An introduction to parallel programming using Python's multiprocessing module

platz · on July 12, 2014

I feel that a discussion of http://en.wikipedia.org/wiki/Amdahl's_law should be mandatory when introducing parallel programming

Small sequential portions of an otherwise parallel algorithm can have huge effects on the overall running when trying to scale up.

"parconc" explains this while discussing a parallel version of k-means, talks about how things like granularity of data needs to be fine-tuned for parallel algos, and provides some nice visualizations into what the CPU's are actually doing on a timeline: http://chimera.labs.oreilly.com/books/1230000000929/ch03.htm...

Overall I think multicore is a good tool to have in your toolbox, but it seems like there needs to be a lot of tuning and effort to get good rewards for the time invested.
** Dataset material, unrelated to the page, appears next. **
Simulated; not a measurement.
{"formula": "Ag2Au8Ge", "space_group": "P4/mmm", "property": "relaxed structure and formation energy", "method": {"name": "r²SCAN", "program": "dft", "known_error": "On alloys and other crystals with few anions or none in our tests, it missed measured formation enthalpies by 0.05 eV per atom and volumes by 1.5% on average. Its competing phases and elements may have used any of our builds. Put on one zero, their energies agreed within 0.13 meV per atom in nine of ten, but about one magnetic run in fifty ended in another state."}, "notes": ["A learned potential took the relaxation's first steps, and DFT finished it. No distortion of lower symmetry was looked for, except any that an order of spins or orbitals brings, so the crystal may be unstable against one.", "The values with spin–orbit coupling rest on a further run, with no atom moved. All the others leave it out.", "The hull is built from a list of measured and predicted phases of these elements, in the same method. Most of those were relaxed by a learned potential and then loosely by DFT, which in a few left the potential's cell as it was.", "In our tests the cohesive energies of 22 transition metals missed by 0.4 eV per atom on average, and a compound carries its elements' errors in proportion.", "The states at the Fermi level are averaged over about 0.1 eV.", "A label such as Au1 counts that element's sites, in the structure's order.", "The formation energy is relative to fcc Ag, fcc Au and diamond Ge.", "Our list of phases has no other structure of this formula, so none was compared."], "values": {"formation_energy_eV_per_atom": 0.004, "energy_above_hull_meV_per_atom": 47, "cohesive_energy_eV_per_atom": 3.36, "band_gap_eV": 0.0, "states_at_fermi_level_per_eV_per_atom": 0.29, "unenhanced_sommerfeld_coefficient_mJ_per_K2_per_mol_of_atoms": 0.69, "density_g_per_cm3": 15.65, "volume_Å3_per_atom": 17.98, "magnetic_order": "none", "formation_energy_with_spin_orbit_eV_per_atom": 0.005, "band_gap_with_spin_orbit_eV": 0.0, "states_at_fermi_level_with_spin_orbit_per_eV_per_atom": 0.3, "dimensions_of_bonding": 3, "is_polar": false, "nearest_neighbours_Å": {"Au–Ge": 2.65, "Au–Au": 2.9, "Ag–Au": 2.91}, "neighbours": {"Ag": "12 Au (4 at 2.91 and 8 at 2.93 Å) [cuboctahedron]", "Au1": "8 Au (4 at 2.90 and 4 at 2.93 Å) and 4 Ag at 2.91 Å [cuboctahedron]", "Au2": "8 Au (4 at 2.90 and 4 at 2.94 Å) and 4 Ag at 2.93 Å [cuboctahedron]", "Au3": "2 Ge at 2.65 Å (103° apart), 2 Ag at 2.93 Å and 7 Au (4 at 2.93, 2 at 2.94 and 1 at 3.28 Å)", "Ge": "8 Au at 2.65 Å [cube]"}, "shortest_distances_of_other_pairs_Å": {"Ag–Ge": 3.71}, "lowest_mixture_of_other_formulas": [{"formula": "AgAu3", "space_group": "Pm-3m", "share_of_atoms": 0.582, "formation_energy_eV_per_atom": -0.06, "structure_is_from": "the Materials Project"}, {"formula": "AgAu8", "space_group": "I4/mmm", "share_of_atoms": 0.327, "formation_energy_eV_per_atom": -0.028, "structure_is_from": "Alexandria"}, {"formula": "Ge", "share_of_atoms": 0.091}], "energy_above_that_mixture_meV_per_atom": 47}, "structure": {"cell": {"a": 4.149, "c": 11.49}, "sites": [["Ag", "2g", 0, 0, 0.3228], ["Au", "2e", 0, 0.5, 0.5], ["Au", "2h", 0.5, 0.5, 0.3241], ["Au", "4i", 0, 0.5, 0.1429], ["Ge", "1a", 0, 0, 0]], "relaxed_in": "r²SCAN", "before_relaxation": {"source": "a calculated one from the Alexandria database", "space_group": "P4/mmm", "cell": {"a": 4.181, "c": 11.68}, "sites": [["Ag", "2g", 0, 0, 0.3234], ["Au", "2e", 0, 0.5, 0.5], ["Au", "2h", 0.5, 0.5, 0.3237], ["Au", "4i", 0, 0.5, 0.1434], ["Ge", "1a", 0, 0, 0]]}}, "notes_on_the_results": {"notes": ["No lower state came from starting with parallel spins."]}, "run_times": {"relaxation_and_ground_state": ["The learned potential PET-MAD, first guess at the structure, which DFT may not use (11 atoms): 9 s on 4 vCPUs (AMD EPYC).", "r²SCAN single point, 5 runs (11 atoms): from 19 s (243 k-points, light settings) to 47 s (432 k-points) on 4 vCPUs (Intel Xeon), summing to 2.6 min.", "r²SCAN relaxation (11 atoms, 196 k-points, 7 steps): 15 s on 16 vCPUs (Intel Xeon).", "r²SCAN single point with band energies (11 atoms, 256 k-points, bands at 121 k-points): 21 s on 16 vCPUs (Intel Xeon).", "r²SCAN single point with density of states (11 atoms, 147 k-points, 1,176-point k-mesh for the density of states): 11 s on 16 vCPUs (Intel Xeon).", "r²SCAN+SOC single point with density of states (11 atoms, 147 k-points, 1,176-point k-mesh for the density of states): 29 s on 16 vCPUs (Intel Xeon).", "Together these used 31 vCPU-minutes."]}}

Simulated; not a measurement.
{"formula": "Li2PbCdO4", "space_group": "I-42m", "property": "relaxed structure and formation energy", "method": {"name": "r²SCAN", "program": "our DFT code", "known_error": "On oxides and halides in our tests, it missed measured formation enthalpies by 0.07 eV per atom and volumes by 1% on average. Its competing phases and elements may have used any of our builds. Put on one zero, their energies agreed within 0.13 meV per atom in nine of ten, but about one magnetic run in fifty ended in another state."}, "notes": ["The values with spin–orbit coupling rest on a further run, with no atom moved. All the others leave it out. In our tests on four compounds of Pb, formation energies lay 0.12 eV per atom below measured enthalpies on average without the coupling, and 0.03 below with it.", "The hull is built from a list of measured and predicted phases of these elements, in the same method. Most of those were relaxed by a learned potential and then loosely by DFT, which in a few left the potential's cell as it was.", "Without spin–orbit coupling, which lowers free atoms of Tl, Pb, Bi and Po, the cohesive energy is too high.", "The formation energy is relative to bcc Li, fcc Pb, hcp Cd and O₂ molecules.", "Our list of phases has no other structure of this formula, so none was compared.", "The gap of an oxide of Zn, Cd, In or tetravalent Sn in r²SCAN is often half the real one."], "structure": {"cell": {"a": 5.165, "c": 7.551}, "sites": [["Li", "4d", 0, 0.5, 0.25], ["Pb", "2a", 0, 0, 0], ["Cd", "2b", 0, 0, 0.5], ["O", "8i", 0.2397, 0.2397, 0.1486]], "relaxed_in": "r²SCAN", "before_relaxation": {"source": "a calculated one from the Alexandria database", "space_group": "I-42m", "cell": {"a": 5.096, "c": 8.49}, "sites": [["Li", "4d", 0, 0.5, 0.25], ["Pb", "2a", 0, 0, 0], ["Cd", "2b", 0, 0, 0.5], ["O", "8i", 0.2399, 0.2399, 0.1416]]}}, "values": {"formation_energy_eV_per_atom": -1.459, "energy_above_hull_meV_per_atom": 42, "cohesive_energy_eV_per_atom": 3.76, "band_gap_eV": 1.12, "gap_is_direct": false, "least_direct_gap_eV": 1.19, "density_g_per_cm3": 6.55, "volume_Å3_per_atom": 12.59, "magnetic_order": "none", "formation_energy_with_spin_orbit_eV_per_atom": -1.434, "band_gap_with_spin_orbit_eV": 1.13, "least_direct_gap_with_spin_orbit_eV": 1.21, "dimensions_of_bonding": 3, "is_polar": false, "nearest_neighbours_Å": {"Li–O": 1.98, "Pb–O": 2.08, "Cd–O": 2.21}, "neighbours": {"Li": "4 O at 1.98 Å [LiO₄, with angles of 99 and 135°]", "Pb": "4 O at 2.08 Å [PbO₄ tetrahedron, angles 107 to 115°]", "Cd": "4 O at 2.21 Å [CdO₄ tetrahedron, angles 105 to 119°]", "O": "2 Li at 1.98 Å, 1 Pb at 2.08 Å and 1 Cd at 2.21 Å"}, "shortest_distances_of_other_pairs_Å": {"Li–Pb": 3.2, "Li–Cd": 3.2, "Li–Li": 3.65, "Pb–Cd": 3.65}, "lowest_mixture_of_other_formulas": [{"formula": "Li2PbO3", "space_group": "C2/c", "share_of_atoms": 0.75, "formation_energy_eV_per_atom": -1.583, "structure_is_from": "the Materials Project"}, {"formula": "CdO", "space_group": "Fm-3m", "share_of_atoms": 0.25, "formation_energy_eV_per_atom": -1.257, "structure_is_from": "the Materials Project"}], "energy_above_that_mixture_meV_per_atom": 42}, "repeats": [{"of": "relaxation and ground state", "report": ["VASP relaxed Li₂PbCdO₄ again in r²SCAN, from our DFT code's structure but with its own starting spins, with VASP's own PAW files and energies of the elements. Our DFT code's values are in brackets.", "It has space group I-42m, with a = 5.161 Å (5.165 Å), c = 7.601 Å (7.551 Å), and no atom shifted by more than 0.005 Å within the cell.", "Formation energy: −1.458 eV per atom (−1.459).", "Volume: 12.65 Å³ per atom (12.59).", "Gap: 1.11 eV (1.12)."], "run_times": {"this_calculation": ["The learned potential PET-OMat, finite-difference Hessian to precondition DFT's relaxation (8 atoms): 5 s on 4 vCPUs (AMD EPYC)."]}}], "notes_on_the_results": {"notes": ["DFT reaches this structure both by itself and after a learned potential has taken the relaxation's first steps. No distortion of lower symmetry was looked for, except any that an order of spins or orbitals brings, so the crystal may be unstable against one.", "Through its 4 O, Li shares corners with 4 Li (Li–O–Li 134°), 4 Pb and 4 Cd. Through its 4 O, Pb shares corners with 8 Li and 4 Cd. Through its 4 O, Cd shares corners with 8 Li and 4 Pb.", "No moments survive from a start with parallel spins.", "The band gap is indirect, from a point near k = (0.29, 0.29, 0.86) to Γ. The least direct gap lies at Γ. Here k is in the reciprocal axes of the conventional cell."]}, "run_times": {"relaxation_and_ground_state": ["The learned potential PET-MAD, first guess at the structure, which DFT may not use (8 atoms): 14 s on 4 vCPUs (AMD EPYC).", "Our DFT code, r²SCAN single point, 4 runs (8 atoms): from 5 s (75 k-points) to 14 s (5×5×5 k-mesh, spin-polarised) on 4 vCPUs (Intel Xeon), summing to 36 s.", "Our DFT code, r²SCAN relaxation, 3 runs (8 atoms): from 5 s (75 k-points, 2 steps) to 13 s (75 k-points, 8 steps) on 4 vCPUs (Intel Xeon), summing to 29 s.", "Our DFT code, r²SCAN single point with band energies, 2 runs (8 atoms, 5×5×5 k-mesh): 5 s (bands at 13 k-points) and 9 s (bands at 60 k-points) on 4 vCPUs (Intel Xeon).", "Our DFT code, r²SCAN+SOC single point with band energies (8 atoms, 75 k-points, bands at 11 k-points): 12 s on 4 vCPUs (Intel Xeon).", "Together these used 7.0 vCPU-minutes."]}}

flatline · on July 12, 2014

This is certainly true for some applications, but originally when Amdahl's law was formulated, people made estimates based on e.g. 95% of an application being parallelizable, and thus fairly rapidly reaching a point of diminishing returns. In practice, however, there's often a simple reformulation of the problem that can result in a much higher percentage, and Amdahl's becomes less an obstacle than it would first appear. There are still many problems that scale more or less linearly with the number of processing units and are "trivially parallelizable".

d0vs · on July 12, 2014

https://docs.python.org/dev/library/concurrent.futures.html

abemassry · on July 13, 2014

I wrote https://github.com/abemassry/crazip in python and it was challenging to find out how to do multiprocessing effectively, not sure how this would run if implemented in other laungaues.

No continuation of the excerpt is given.